Brian Enigma is a Portlander, manipulator of atoms & bits, minor-league blogger, and all-around great guy. He typically writes about the interesting “maker” projects he's working on, but sometimes veers off into puzzles, software, games, local news, and current events.

5 thoughts on “Dictionary files: are they all created equal? [updated]”

  1. For a list of good words, I recommend the data that powers http://nutrimatic.org/ . You can play with its source code. Or you can grab a list of 100K “popular” English words as part of the Burninators’ “puzz” project. http://code.google.com/p/puzz/source/browse/trunk/data/nutrimatic-100K.txt . The words are sorted by “popularity” (roughly, number of mentions in wikipedia), so if you grab the first 50k or so, you have some nice common words.

    Another favorite word-and-phrase list is the Collaborative Word List project. Roughly, it’s a long list of words and phrases, each with a score reflecting, roughly, clue-ability. It’s not free; you should buy Cruciverb.com membership first. But it might be worth it 🙂 I blogged about it at http://lahosken.san-francisco.ca.us/new/2012/01/31/more-tyro-crossword-construction-ramblings-some/

  2. Yeah, frequency data is crucial, because it gets you away from the tension between “too big” and “too small”. You can use a word list as big as you like, but sort your output by score, and you get the good stuff first.

    Wikipedia frequency isn’t perfect though. Certain things like obscure-to-us geographical names in faraway countries get many many references. Still, it’s miles better than a flat list.

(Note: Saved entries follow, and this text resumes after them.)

Output of a DFT surrogate for real and hypothetical materials:

ML-r2SCAN+rVV10 predicts that neutral V_{Te} in GaSiTe3 [C2/m, #12] (tellurium-rich environment) has a defect formation energy of 1.47 eV.

ML-r²SCAN gives a neutral Ni vacancy in Sr8NiPd2 [C2/m] (Ni-rich) a defect formation energy of 0.13 eV.

ML-r2SCAN+rVV10 predicts that neutral V_{S} in yttrium disulfide [C2/m, #12] (sulfur-rich environment) has a defect formation energy of 0.86 eV.

ML-r²SCAN predicts that neutral V_{O} in Bi2WO7 [Cmc21, #36] (oxygen-rich environment) has a defect formation energy of 0.52 eV.

ML-r2SCAN+rVV10 predicts that neutral V_{Se} in CaGaAlSe4 [Ama2, #40] (selenium-rich environment) has a defect formation energy of 2.84 eV.

ML-r²SCAN predicts that neutral V_{O} in gadolinium tungstate [Ia-3d, #230] (oxygen-rich environment) has a defect formation energy of 5.39 eV.

ML-r²SCAN predicts that neutral V_{O} in Ca5Nb4O15 [P-3m1, #164] (oxygen-rich environment) has a defect formation energy of 5.58 eV.

ML-r2SCAN+rVV10 predicts that neutral V_{Te} in ScCr2Te4 [Fd-3m, #227] (tellurium-rich environment) has a defect formation energy of 2.57 eV.

ML-r²SCAN gives neutral V_{Bi} in Sr5Ag2Bi [I4/mcm, #140] (bismuth-rich environment) a defect formation energy of 3.27 eV.

ML-r²SCAN gives neutral V_{Si} in Au3Si [Pm-3n, #223] (silicon-rich environment) a defect formation energy of -0.07 eV.

ML-r²SCAN predicts that neutral V_{Zn} in ordered BiCd0.5Zn0.5O2Br0.5Cl0.5 [Pm, #6] (zinc-rich environment) has a defect formation energy of 5.32 eV.

ML-r²SCAN predicts that neutral V_{O} in Sr4CuAl3O12 [P21/c, #14] (oxygen-rich environment) has a defect formation energy of 0.10 eV.

ML-r²SCAN gives neutral V_{O} in Rb2UOS3 [Immm, #71] (oxygen-rich environment) a defect formation energy of 4.53 eV.

ML-r2SCAN+rVV10 predicts that neutral V_{Si} in RbGaSiS4 [Pnma, #62] (silicon-rich environment) has a defect formation energy of 4.25 eV.

ML-r²SCAN predicts that a neutral Pd vacancy in Nb3Rh2Pd [P4/mmm] (Pd-rich) has a defect formation energy of 2.66 eV.

ML-r²SCAN predicts that neutral V_{As} in MgFe2As2 [I4/mmm, #139] (arsenic-rich environment) has a defect formation energy of 2.31 eV.

ML-r²SCAN gives neutral V_{O} in TKPP [P63/mmc, #194] (oxygen-rich environment) a defect formation energy of 4.91 eV.

ML-GGA-PBEsol predicts that a neutral Fe vacancy in Hf5Mn4Fe [P-42m] (Fe-rich) has a defect formation energy of 1.57 eV.

ML-r²SCAN predicts that neutral V_{Ti} in Ti4FeCo5Si8 [P3m1, #156] (titanium-rich environment) has a defect formation energy of 2.59 eV.

ML-r²SCAN predicts that a neutral Pb vacancy in LiCaPb [P-6m2] (Pb-rich) has a defect formation energy of 1.96 eV.

ML-r2SCAN+U predicts that a neutral Fe vacancy in Ca2FeTeO6 [R-3m] (Fe-rich) has a defect formation energy of 1.30 eV.

ML-r²SCAN gives a neutral Ce vacancy in Li2CaCeS4 [P2/m] (Ce-rich) a defect formation energy of 9.56 eV.

ML-r²SCAN gives neutral V_{Ni} in YbNiIn2 [Cmcm, #63] (nickel-rich environment) a defect formation energy of 0.77 eV.

ML-r²SCAN gives neutral V_{O} in Ba2MgO3 [P-3m1, #164] (oxygen-rich environment) a defect formation energy of 5.63 eV.

ML-r²SCAN predicts that neutral V_{Pt} in Hf3Zr2Pt2 [C2/m, #12] (platinum-rich environment) has a defect formation energy of 3.95 eV.

ML-r²SCAN gives a neutral Al vacancy in FeAlGe2 [P-3m1] (Al-rich) a defect formation energy of 1.00 eV.

ML-r2SCAN+rVV10 predicts that neutral V_{Zn} in zinc gallium telluride [I-4, #82] (zinc-rich environment) has a defect formation energy of 2.21 eV.

ML-r²SCAN predicts that neutral V_{C} in MgC4O4·2H2O [C2/c, #15] (carbon-rich environment) has a defect formation energy of 1.30 eV.

ML-r²SCAN predicts that a neutral H vacancy in C10H12N6O2 [P21/c] (H-rich) has a defect formation energy of 2.06 eV.

ML-r²SCAN predicts that a neutral Ti vacancy in TiSn9O20 [C2/m] (Ti-rich) has a defect formation energy of 16.31 eV.

ML-r²SCAN predicts that a neutral Pb vacancy in Na2UB2PbS6 [P1] (Pb-rich) has a defect formation energy of 1.78 eV.

ML-GGA-PBEsol gives neutral V_{N} in dihafnium nitride [I41/amd, #141] (nitrogen-rich environment) a defect formation energy of 4.07 eV.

    At this point, if Nutrimatic can’t answer the question (it can’t answer this one — no backreferences), I use puzz. We have a handy “word” class which subclasses string but adds “.frequency” and such. So you can do:

    import words
    print sorted([w for w in words.all if …],
    key=lambda w: -w.frequency)

    … to do your grepping. I recently added “.phonemes” as well which is handy for pronunciation based stuff.